Are We There Yet? tells the story of Nick (Cube), a lonely owner of a sports card shop. Nick loves the ladies but doesn't love children, which puts a pinch on his plans to land a striking business woman who works across the street (Suzanne, a mother, played by Nia Long). When Suzanne's ex-husband bails on their plans to look after her bratty kids Lindsay (Aleisha Allen) and Kevin (Philip Bolden) for New Year's, while she is at some kind of work function in Vancouver(!), Nice Guy Nick offers to take the kids to Vancouver himself by buying a ticket and boarding the airplane with them. In one of the movie's many stupid plotholes, Nick and the children are thrown out of the airport for setting off one of the metal detectors, and the three of them are apparently not allowed to book a flight ever again.
Thus begins a series of thwarted attempts to get the kids to their mother on time for New Year's. Nick's new product placement unit, a Lincoln Navigator, gets damaged beyond recognition during the adventure. Soon the children, pranksters through and through (in the opening, they torture one of their mother's suitors à la Home Alone), board a train and Nick mounts a steed, chasing after them on horseback. There are pee-pee mishaps in a gas station bathroom, God-awful karaoke diversions at a birthday party which the trio helpfully crashes, and even a bizarre fistfight with a sadistic deer. Did I mention that little Kevin has asthma, and there are not one, but several moments when Nick has to rush about like a madman to get Kevin his puffer refill?

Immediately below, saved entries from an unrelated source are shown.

Compound	Symmetry	Case	Theory	Result	expt.
Mg2MoO4	#91	-	r2SCAN+U	net magnetic moment μ 0.00 μ_B/atom	-
CsLaFe12O20	#196	-	r2SCAN+U	maximum local magnetic moment 3.64 μ_B; saturation magnetic polarisation Js 0.00 T; energetic preference for ferromagnetism over the lowest-lying alternative ordering -301 meV per magnetic atom	-
NiSiSb	P21/c	-	r²SCAN	calculated bandgap energy 0.00 eV	-
Nb2B	#140	-	r²SCAN	net magnetic moment μ 0.00 μ_B/atom	-
Y2Zn2Se5	#20	-	r2SCAN+rVV10	net magnetic moment μ 0.00 μ_B/atom	-
CaLa3Mg5	#187	-	r²SCAN	formation enthalpy -0.09 eV atom⁻¹	-
Ca4SnBi4	Fd-3m	-	r²SCAN	net magnetic moment μ 0.00 μ_B/atom	-
Ba2IrHO3	#71	-	r²SCAN	formation enthalpy -1.85 eV atom⁻¹	-
BaMoO3	#166	-	r²SCAN	elastic shear modulus 65 GPa; elastic modulus (E) 170 GPa	BaMoO3 (cubic perovskite, Pm-3m): shear modulus = 94 GPa
PtInSi2	#11	-	r²SCAN	mean atomic volume 19.0 A^3/atom	-
(H3O)LiSO4	#33	-	r²SCAN	bulk modulus B0 35 GPa	-
Sc2S3 (discandium trisulfide)	#12	(010) surface plane	r2SCAN+rVV10	surface energy γ 0.73 J/m²	-
MnTiO3F	Cc	-	r2SCAN+U	maximum local magnetic moment 3.37 μ_B; saturation magnetic polarisation Js 0.72 T; energetic preference for ferromagnetism over the lowest-lying alternative ordering 3 meV per magnetic atom	-
Bi2S5	P21	-	PET-MAD, harmonic, on a structure that the potential relaxed and DFT didn't	lowest Γ-point optical phonon frequency from a machine-learned potential (negative if imaginary) -29 cm-1; highest Γ-point phonon frequency without LO-TO splitting (machine-learning potential) 458 cm-1; lowest phonon frequency at cell-doubling wavevectors from a machine-learning potential (negative if imaginary) -29 cm-1; largest imaginary phonon frequency from a machine-learning potential (given as negative, 0 if none) -29 cm-1; highest phonon wavenumber calculated with a machine-learning force field 458 cm-1	-
MoOCl3 (molybdenum trichloride oxide)	#113	-	HSE	calculated direct gap Eg^dir 2.43 eV; crystal density 2.56 g/cc; E_compound − E_competing phases -35 meV/atom	MoOCl3 (monoclinic, P21/c): density = 3.151 g/cm³ (single crystal, X-ray density, X-ray diffraction)
(001) Tl3In2O5(OH)5 surface	#31	-	r2SCAN+rVV10	surface energy γ 1.04 J/m²	-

Calculated properties

According to r2SCAN meta-GGA, F-43m InAs containing 6.6×10²⁰ cm⁻³ of Se_As defects (3.7% of As sites) (periodic array of neutral dopants, at the undoped r2SCAN+rVV10 lattice, no spin-orbit coupling) (remark: the same calculation in HSE06 missed its lab check) has an absorption-edge blueshift of the pristine host in the rigid-band approximation (RBA) at equivalent electron doping of 1.449 eV, an optical mass for the same number of electrons added to the frozen bands of the undoped host of 0.239 m_0 and an unscreened ħω_p (undoped host, rigid bands, same electron concentration) of 1.95 eV.
According to r2SCAN+rVV10, an O atom (in C5O5W; bonded to C; one of 2 alike) of the adsorbed product of the step W(CO)6 → W(CO)5* + CO* on uncovered (110) face of molybdenum (coverage 0.89 per nm²) (remark: the product may have lower forms) has an O-C bond distance of 1.14 Å and a vertical offset Δz from the highest non-H atom of the pre-adsorption surface of 3.9 Å.
According to r2SCAN + T-matrix and Boltzmann transport, a substitutional zinc atom in diamond cubic silicon (Fd-3m, cubic) (neutral, 2 unpaired electrons, 1e20 defects/cm³) (remark: this method missed its lab check; leaves out scattering by the defect's spin or reorientation; rough, as its electronic state depends on the k-points; sensitive to a small gap between the defect's levels) has a mean phonon-defect scattering rate τ⁻¹ at a frequency of 1 THz of 0.35 ns⁻¹, a mean phonon-defect scattering rate τ⁻¹ at a frequency of 1.5 THz of 2.1 ns⁻¹, a mean phonon-defect scattering rate τ⁻¹ at a frequency of 2 THz of 10 ns⁻¹, a mean phonon-defect scattering rate τ⁻¹ at a frequency of 3 THz of 340 ns⁻¹, a mean phonon-defect scattering rate τ⁻¹ at a frequency of 4 THz of 150 ns⁻¹ and a mean phonon-defect scattering rate τ⁻¹ at a frequency of 6 THz of 120 ns⁻¹.
According to a mean-field microkinetic model on optB88-vdW//rev-vdW-DF2 (worse than guessing on published processes), thermally driven atomic layer deposition of ruthenium on its own (0001) surface from consecutive Ru(cod)(CO)3, O2 and H2 doses (doses: 10 Pa for 2 s then 100 Pa for 10 s then 100 Pa for 10 s, with 5 s purges, cod: 1,5-cyclooctadiene) (remark: this model missed its lab check; the model has no sink for the precursor's carbon, so any that stays limits growth; no sign that the precursor is stable) has an upper bound of the ALD temperature window, 50–400 °C scan of 400 °C.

The film suffers the same problem that most idiot comedies seem to have. All of the characters say exactly what they are supposed to; not because it is motivated by something inside them, but rather because they need to telegraph a tired joke a few minutes down the road. By the end of the movie, when Nick says that he loves the two kids, we wonder why on earth he would say something like that, why Suzanne would be so willing believe all of the stupid things she does, and why the children are not disciplined to the point where they are not allowed to surface from their rooms again until the year 2012.
Why in the world a movie such as Are We There Yet? required four writers is beyond me, since I only laughed once, and even that was partly based on the surprise of having found myself laughing at something -- anything at all -- in the first place. It just goes to show that more input from more sources does not necessarily equate a good script. The director is Brian Levant, whose distinguished roster includes Snow Dogs, Jingle All the Way, a Problem Child sequel and the two Flintstones movies. This guy makes Ed Wood look like Billy Wilder.
It is at this point I will mention that Lieutenant Uhura herself, Nichelle Nichols, is in this motion picture as a grandmother who farts in her sleep. There is also a Chinese auto mechanic with an extremely thick accent that is bought off with a rare sports card that Nick happens to have in his pocket. And little Kevin pukes all over Nick's SUV. Are We Laughing Yet? I read a tagline on the Internet Movie Data Base that proclaimed this movie was even funnier than Christmas with the Kranks. I guess you gotta start somewhere.